If so, the date 1608-10 is suggested, and I do not think that it is possible to be more precise. No trustworthy argument can be based with Gayley, 342, on the fact that Davies's epigram follows that praising Ostler as 'Roscius' and 'sole king of actors'; and I fear that the view of Thorndike, 65, that 1608 is a 'probable' conjecture is biased by a desire to assume priority to Cymbeline. There were two Court performances in the winter of 1612-13, and Fleay, i. 189, suggests that the versions of I. i and V. iv, v which appear in Q_{1} were made for these. The epistle to Q_{2} describes them as 'dangerous and gaping wounds . . . received in the first impression'. There is general agreement that most of the play, whether Davies knew it or not, is Beaumont's. Most critics assign V. iii, iv and some the whole or parts of I. i, ii, II. ii, iv, and III. ii to Fletcher.

The Coxcomb. 1608 < > 10

1647. The Coxcomb. [Part of F_{1}. Prologue and Epilogue.]

1679. [Part of F_{2}. 'The Principal Actors were Nathan Field, Joseph Taylor, Giles Gary, Emanuel Read, Rich. Allen, Hugh Atawell, Robert Benfeild, Will Barcksted.']

Dissertation: A. S. W. Rosenbach, The Curious-Impertinent in English Dramatic Literature (1902, M. L. N. xvii. 179).

### [YOUR INSTRUCTIONS]
According to the extract on the dating and printing of plays, how many Court performances took place in the winter of 1612-13?

### [INFORMATION SUPPLIED]
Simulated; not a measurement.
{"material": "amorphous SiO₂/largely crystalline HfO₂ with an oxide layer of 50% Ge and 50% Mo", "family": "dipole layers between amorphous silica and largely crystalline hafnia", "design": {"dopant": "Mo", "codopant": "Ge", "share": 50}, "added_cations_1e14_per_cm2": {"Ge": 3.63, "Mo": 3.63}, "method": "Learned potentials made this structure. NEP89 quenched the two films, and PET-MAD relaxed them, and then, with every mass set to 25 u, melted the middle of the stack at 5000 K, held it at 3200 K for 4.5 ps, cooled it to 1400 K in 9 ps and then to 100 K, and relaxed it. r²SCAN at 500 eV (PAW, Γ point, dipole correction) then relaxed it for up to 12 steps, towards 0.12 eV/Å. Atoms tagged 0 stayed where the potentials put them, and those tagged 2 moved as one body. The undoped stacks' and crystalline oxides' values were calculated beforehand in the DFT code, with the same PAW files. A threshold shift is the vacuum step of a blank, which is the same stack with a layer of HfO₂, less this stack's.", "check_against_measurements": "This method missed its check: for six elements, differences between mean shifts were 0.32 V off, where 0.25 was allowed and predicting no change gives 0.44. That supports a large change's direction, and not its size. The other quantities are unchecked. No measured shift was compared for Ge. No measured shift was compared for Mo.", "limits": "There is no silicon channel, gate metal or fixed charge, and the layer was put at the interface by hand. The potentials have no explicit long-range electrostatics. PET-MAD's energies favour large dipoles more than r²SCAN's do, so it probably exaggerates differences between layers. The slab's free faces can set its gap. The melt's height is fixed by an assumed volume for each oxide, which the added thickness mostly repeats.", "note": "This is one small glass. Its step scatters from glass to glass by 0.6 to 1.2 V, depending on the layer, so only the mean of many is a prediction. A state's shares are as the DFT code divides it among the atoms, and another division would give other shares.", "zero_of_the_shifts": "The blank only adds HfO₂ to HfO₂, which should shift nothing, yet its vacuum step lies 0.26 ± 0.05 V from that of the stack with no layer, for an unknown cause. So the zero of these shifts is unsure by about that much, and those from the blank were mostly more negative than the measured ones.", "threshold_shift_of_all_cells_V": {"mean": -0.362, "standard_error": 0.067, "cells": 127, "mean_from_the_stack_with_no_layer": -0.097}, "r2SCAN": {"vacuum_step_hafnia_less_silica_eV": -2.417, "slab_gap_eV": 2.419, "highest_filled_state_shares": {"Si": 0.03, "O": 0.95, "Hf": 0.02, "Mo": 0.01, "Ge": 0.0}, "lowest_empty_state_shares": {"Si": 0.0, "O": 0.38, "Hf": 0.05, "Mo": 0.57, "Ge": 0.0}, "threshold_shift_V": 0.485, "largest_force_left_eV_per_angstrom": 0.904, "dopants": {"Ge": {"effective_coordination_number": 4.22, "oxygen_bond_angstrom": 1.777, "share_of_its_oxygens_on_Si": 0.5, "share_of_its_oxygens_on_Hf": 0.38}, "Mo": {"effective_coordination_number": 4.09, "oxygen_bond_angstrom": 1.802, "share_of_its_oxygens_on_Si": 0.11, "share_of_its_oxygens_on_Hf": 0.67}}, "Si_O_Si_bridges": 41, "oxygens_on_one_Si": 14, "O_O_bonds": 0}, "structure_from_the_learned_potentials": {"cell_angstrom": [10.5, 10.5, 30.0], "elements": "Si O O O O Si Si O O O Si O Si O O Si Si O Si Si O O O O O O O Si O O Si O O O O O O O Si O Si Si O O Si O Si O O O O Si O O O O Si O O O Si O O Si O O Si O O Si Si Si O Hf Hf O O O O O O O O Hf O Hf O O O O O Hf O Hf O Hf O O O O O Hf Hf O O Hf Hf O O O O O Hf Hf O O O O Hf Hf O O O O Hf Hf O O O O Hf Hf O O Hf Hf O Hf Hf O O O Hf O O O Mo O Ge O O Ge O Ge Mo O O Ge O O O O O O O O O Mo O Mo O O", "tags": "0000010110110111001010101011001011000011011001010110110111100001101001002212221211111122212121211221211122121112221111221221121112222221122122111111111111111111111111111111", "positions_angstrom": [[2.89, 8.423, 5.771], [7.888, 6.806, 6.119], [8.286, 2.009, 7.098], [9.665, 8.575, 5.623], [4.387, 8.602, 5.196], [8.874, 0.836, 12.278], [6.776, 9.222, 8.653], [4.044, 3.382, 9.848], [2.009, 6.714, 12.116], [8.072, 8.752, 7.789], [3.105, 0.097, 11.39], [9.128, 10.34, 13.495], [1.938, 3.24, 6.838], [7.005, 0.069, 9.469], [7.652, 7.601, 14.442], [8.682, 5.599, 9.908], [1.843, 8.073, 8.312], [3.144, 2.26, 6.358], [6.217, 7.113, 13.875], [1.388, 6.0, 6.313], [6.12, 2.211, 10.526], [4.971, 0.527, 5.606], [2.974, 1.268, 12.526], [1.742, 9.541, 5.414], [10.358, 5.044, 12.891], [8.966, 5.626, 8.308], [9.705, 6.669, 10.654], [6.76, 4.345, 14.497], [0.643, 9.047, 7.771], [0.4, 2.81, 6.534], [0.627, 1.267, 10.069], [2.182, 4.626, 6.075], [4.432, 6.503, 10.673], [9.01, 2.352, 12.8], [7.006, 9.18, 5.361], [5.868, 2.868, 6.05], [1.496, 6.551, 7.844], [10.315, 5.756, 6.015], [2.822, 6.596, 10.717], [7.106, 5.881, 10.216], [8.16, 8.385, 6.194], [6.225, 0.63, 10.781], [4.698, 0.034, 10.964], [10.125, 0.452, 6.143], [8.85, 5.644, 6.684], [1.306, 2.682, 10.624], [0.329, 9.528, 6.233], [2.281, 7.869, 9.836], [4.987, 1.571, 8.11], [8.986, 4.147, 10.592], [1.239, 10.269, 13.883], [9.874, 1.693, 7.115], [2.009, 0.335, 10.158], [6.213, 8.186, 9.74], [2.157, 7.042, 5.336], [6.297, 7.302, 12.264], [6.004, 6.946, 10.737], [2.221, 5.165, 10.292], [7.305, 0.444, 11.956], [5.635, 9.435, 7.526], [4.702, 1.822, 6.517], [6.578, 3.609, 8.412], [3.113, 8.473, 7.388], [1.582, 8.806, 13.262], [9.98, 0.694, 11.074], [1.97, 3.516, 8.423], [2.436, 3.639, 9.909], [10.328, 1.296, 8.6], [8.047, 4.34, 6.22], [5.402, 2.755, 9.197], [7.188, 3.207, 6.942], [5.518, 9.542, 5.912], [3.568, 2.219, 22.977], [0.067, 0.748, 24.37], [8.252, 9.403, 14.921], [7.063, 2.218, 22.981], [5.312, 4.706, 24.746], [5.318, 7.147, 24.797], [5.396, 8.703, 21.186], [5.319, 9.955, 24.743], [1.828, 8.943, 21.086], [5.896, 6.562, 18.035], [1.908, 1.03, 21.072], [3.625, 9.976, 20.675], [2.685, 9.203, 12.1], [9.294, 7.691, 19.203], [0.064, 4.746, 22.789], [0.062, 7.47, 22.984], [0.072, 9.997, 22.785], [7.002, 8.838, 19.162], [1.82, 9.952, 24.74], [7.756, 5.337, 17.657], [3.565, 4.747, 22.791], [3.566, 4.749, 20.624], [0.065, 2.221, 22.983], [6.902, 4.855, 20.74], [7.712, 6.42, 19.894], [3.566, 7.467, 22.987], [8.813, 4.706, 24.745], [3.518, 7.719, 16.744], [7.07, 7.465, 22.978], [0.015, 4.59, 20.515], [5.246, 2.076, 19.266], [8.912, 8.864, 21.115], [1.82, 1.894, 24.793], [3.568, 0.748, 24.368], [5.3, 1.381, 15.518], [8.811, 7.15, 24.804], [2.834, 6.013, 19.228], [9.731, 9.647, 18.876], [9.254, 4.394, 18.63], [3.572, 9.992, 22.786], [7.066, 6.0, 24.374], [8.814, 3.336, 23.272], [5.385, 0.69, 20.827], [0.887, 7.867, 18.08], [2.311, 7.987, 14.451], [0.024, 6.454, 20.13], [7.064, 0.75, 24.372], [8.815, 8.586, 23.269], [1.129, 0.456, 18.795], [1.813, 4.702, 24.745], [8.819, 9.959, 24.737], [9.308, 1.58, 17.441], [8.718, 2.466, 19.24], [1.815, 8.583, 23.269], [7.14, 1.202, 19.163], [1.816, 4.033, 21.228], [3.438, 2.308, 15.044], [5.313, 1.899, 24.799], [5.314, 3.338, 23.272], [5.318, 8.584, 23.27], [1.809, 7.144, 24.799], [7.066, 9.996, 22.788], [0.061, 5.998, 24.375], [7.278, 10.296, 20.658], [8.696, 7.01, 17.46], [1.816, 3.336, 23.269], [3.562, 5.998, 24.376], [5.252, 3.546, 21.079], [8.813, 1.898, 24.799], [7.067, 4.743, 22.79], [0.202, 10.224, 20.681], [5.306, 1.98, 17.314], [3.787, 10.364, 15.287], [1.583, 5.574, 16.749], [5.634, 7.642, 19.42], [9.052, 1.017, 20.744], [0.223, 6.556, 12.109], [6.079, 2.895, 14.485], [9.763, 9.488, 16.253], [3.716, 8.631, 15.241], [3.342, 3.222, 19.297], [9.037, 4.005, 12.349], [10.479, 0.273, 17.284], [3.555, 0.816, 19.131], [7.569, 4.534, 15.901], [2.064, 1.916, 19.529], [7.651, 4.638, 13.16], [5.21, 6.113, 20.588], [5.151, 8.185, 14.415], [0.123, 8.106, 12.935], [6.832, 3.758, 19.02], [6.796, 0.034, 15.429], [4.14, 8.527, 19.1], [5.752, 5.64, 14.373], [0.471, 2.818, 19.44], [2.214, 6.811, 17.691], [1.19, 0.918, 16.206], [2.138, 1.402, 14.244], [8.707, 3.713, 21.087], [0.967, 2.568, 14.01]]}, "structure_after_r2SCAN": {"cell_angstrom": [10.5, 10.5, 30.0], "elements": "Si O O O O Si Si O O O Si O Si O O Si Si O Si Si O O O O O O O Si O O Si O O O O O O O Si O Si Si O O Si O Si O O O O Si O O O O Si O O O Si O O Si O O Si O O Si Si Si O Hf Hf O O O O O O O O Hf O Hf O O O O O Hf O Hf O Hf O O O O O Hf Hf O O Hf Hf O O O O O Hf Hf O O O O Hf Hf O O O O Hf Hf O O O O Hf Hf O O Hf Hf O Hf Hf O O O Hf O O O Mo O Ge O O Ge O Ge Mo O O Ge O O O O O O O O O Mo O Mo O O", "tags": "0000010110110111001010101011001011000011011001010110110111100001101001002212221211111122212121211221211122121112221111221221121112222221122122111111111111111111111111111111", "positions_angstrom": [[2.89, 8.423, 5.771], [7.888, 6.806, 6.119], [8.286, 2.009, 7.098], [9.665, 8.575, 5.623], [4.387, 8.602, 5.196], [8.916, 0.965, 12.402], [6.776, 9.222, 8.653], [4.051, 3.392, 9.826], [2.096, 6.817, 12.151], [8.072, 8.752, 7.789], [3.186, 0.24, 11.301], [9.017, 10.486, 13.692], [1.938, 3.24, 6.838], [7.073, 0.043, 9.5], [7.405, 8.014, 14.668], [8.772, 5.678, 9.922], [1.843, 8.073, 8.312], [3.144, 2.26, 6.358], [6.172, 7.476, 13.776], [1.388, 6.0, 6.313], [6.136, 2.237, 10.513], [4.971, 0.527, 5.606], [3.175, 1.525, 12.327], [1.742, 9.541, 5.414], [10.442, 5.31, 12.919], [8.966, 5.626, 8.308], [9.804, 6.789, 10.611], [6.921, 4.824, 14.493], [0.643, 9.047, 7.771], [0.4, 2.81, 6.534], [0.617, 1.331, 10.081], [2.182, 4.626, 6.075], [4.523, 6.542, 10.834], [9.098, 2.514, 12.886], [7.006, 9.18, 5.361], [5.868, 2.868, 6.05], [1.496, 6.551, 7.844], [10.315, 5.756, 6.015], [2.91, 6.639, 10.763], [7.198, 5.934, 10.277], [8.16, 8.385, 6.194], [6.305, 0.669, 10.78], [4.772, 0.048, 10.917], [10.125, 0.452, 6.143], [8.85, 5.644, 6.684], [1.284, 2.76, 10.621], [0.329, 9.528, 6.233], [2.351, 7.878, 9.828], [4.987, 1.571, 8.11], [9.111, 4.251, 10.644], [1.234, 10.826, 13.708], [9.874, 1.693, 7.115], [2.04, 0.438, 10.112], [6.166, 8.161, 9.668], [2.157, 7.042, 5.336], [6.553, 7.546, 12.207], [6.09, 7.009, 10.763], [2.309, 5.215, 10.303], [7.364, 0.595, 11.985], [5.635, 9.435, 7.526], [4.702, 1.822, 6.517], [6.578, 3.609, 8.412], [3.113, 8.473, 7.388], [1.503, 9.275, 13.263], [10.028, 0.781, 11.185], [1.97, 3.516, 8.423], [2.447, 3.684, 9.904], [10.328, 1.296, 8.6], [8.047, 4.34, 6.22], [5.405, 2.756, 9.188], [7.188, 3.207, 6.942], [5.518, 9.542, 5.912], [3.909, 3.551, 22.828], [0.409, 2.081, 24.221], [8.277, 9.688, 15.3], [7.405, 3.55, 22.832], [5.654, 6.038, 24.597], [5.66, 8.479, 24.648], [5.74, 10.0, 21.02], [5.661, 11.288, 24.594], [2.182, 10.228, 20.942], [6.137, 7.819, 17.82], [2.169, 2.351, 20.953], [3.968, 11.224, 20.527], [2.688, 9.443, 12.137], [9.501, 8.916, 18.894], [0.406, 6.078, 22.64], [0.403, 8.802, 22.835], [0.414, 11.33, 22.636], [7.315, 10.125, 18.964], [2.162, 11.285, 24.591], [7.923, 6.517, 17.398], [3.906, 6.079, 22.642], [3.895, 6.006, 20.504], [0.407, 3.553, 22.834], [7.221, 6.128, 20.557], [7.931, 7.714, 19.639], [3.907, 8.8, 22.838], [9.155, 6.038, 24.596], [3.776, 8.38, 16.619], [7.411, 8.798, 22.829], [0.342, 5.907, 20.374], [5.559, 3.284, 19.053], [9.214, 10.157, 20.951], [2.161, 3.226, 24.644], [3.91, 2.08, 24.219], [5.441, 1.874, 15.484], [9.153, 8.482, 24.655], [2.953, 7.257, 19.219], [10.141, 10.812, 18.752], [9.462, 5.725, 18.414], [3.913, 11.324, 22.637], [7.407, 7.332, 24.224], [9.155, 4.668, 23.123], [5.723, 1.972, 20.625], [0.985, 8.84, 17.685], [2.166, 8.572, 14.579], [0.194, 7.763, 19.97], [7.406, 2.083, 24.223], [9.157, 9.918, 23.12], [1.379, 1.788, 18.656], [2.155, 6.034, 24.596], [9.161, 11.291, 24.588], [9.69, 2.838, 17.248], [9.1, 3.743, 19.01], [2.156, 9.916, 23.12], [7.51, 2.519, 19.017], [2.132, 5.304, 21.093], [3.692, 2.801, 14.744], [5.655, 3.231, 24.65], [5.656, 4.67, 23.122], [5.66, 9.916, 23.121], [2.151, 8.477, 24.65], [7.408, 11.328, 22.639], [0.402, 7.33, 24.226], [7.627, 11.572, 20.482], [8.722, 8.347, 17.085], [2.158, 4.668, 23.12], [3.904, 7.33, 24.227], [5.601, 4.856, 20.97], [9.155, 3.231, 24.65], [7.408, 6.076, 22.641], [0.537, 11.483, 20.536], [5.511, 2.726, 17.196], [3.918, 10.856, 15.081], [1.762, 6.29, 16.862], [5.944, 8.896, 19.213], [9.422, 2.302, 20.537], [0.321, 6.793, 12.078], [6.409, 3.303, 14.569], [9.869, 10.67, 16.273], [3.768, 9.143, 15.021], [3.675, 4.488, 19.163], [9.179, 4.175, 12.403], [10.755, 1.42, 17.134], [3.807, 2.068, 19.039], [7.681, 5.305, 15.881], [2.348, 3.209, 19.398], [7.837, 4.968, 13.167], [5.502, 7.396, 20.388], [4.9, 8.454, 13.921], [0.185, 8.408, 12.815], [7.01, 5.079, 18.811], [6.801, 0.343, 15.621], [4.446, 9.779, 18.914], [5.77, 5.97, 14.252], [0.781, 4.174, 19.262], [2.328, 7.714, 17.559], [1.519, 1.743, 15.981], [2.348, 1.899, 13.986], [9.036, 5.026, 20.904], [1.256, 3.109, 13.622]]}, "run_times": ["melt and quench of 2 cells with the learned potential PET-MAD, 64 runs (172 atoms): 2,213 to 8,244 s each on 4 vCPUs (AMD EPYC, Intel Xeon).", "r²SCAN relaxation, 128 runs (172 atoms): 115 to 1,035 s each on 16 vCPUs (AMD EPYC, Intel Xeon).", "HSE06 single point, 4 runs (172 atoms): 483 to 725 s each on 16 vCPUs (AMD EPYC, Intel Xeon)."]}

### [RESPONSE TO THE TASK]
Two.